Everything works. I am not going to reboot the core. The phones simply say NO SERVICE. Then other reports rolled in, network faults, adjacent but not the same, Wifi failures in Houston Texas, hmmm. What does Wifi out in Houston have to do with dud phones in Kalamazoo?

I had this sinking feeling, my gut screamed at me, something about the PDC, Wifi, and the Phones were all touching something common that had failed, but had failed silently. I chuckled to myself, the old IT chestnut occurred to me, “It’s always DNS.” and so, in respect to that, I opened the Hyper-V management window on the PDC and looked for my twin OpenDNS Resolvers, they are VM’s that run quietly, flawlessly, for years on years without a peep deep within Hyper-V. There it was, right there, right in front of me. The two resolver VM’s and just to the right of their names, the quaint little status indicator from Hyper-V. “PAUSED.”

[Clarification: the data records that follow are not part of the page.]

Within GGA-PBE, delta-Ni2Si is found to have an E_f of -0.55 eV atom⁻¹. When it is measured, the formation enthalpy is -34.1 kcal/mol (orthorhombic, 298 K).
tetragonal Mg2CsSi2 in I4/mmm was studied in r²SCAN, where its E_f equals 0.01 eV atom⁻¹.
Within r²SCAN, orthorhombic TaTlB2O6 in Ama2 is found to have an E_f of -2.55 eV atom⁻¹.
Within GGA-PBE, rhombohedral Sn7Pt4Sb6 in R3 is found to have an E_f of -0.34 eV atom⁻¹.
Within r2SCAN+U+rVV10, monoclinic Co2ICl3 in C2 is found to have an E_f of -0.80 eV atom⁻¹.
Within r²SCAN, orthorhombic PdOs5Re4 in Amm2 (NM calculation) is found to have an E_f of -0.05 eV atom⁻¹.
orthorhombic Fe3O4 in Imma was studied in r2SCANh, where its E_f equals -1.75 eV atom⁻¹. Experiment gives Fe3O4 (magnetite, Fd-3m) a formation enthalpy of -1117.1 kJ/mol (298 K).
monoclinic Cs4AsI in P21/m was studied in r²SCAN, where its E_f equals -0.87 eV atom⁻¹.
Within r2SCAN+rVV10, monoclinic TiRbPS5 in C2/m is found to have an E_f of -1.10 eV atom⁻¹.
Within r2SCAN+U, cubic MoNbF6 in Fm-3m is found to have an E_f of -2.86 eV atom⁻¹.
La3Au4Si4 in Pmmn was studied in r²SCAN, where its E_f equals -0.81 eV atom⁻¹.
orthorhombic CrOF in Pmn21 was studied in r2SCAN+U, where its E_f equals -2.62 eV atom⁻¹.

The moment I saw that, I yelled out “PAUSED” and “NO SERVICE” and screamed. Right click on both VM’s, click Resume, and Hyper-V gleefully, in a heartbeat, resumed both little VM’s and just like that, another reboot to the VOIP phone and bleep-bloop-blunk, the phone was functional and just fine.

It is always DNS. I have three resolvers, the two resolvers were on the same host and the host had a wee panic and Hyper-V silently just paused everything, and then after a short while of cooking, the phones and Wifi, which also uses those resolvers, all went kaput all in one happy bunch.

Obviously the answer is to round-robin the resolvers, the primary on the PDC, then one resolver running in VMWare nearby, and then the secondary on the PDC. A sandwich right down the middle. I both thanked my past self and kicked my past self, for having the wits to set up a third resolver, which was then for a short while, the only resolver there was, except for choice parts of my network.

So, it ended happily, alls well that ends well. The next step is to spread this round-robin resolver correction throughout my network, to help avoid this from ever happening again. But then I laughed as I considered the gamut of what had transpired. 7-Zip, well meaning and purely accidentally caused an unintended disk space alert, Hyper-V silently and studiously paused its charges, and the network kind of rolled on over the speed-bumps, and at the end, proved again, “It’s always DNS.”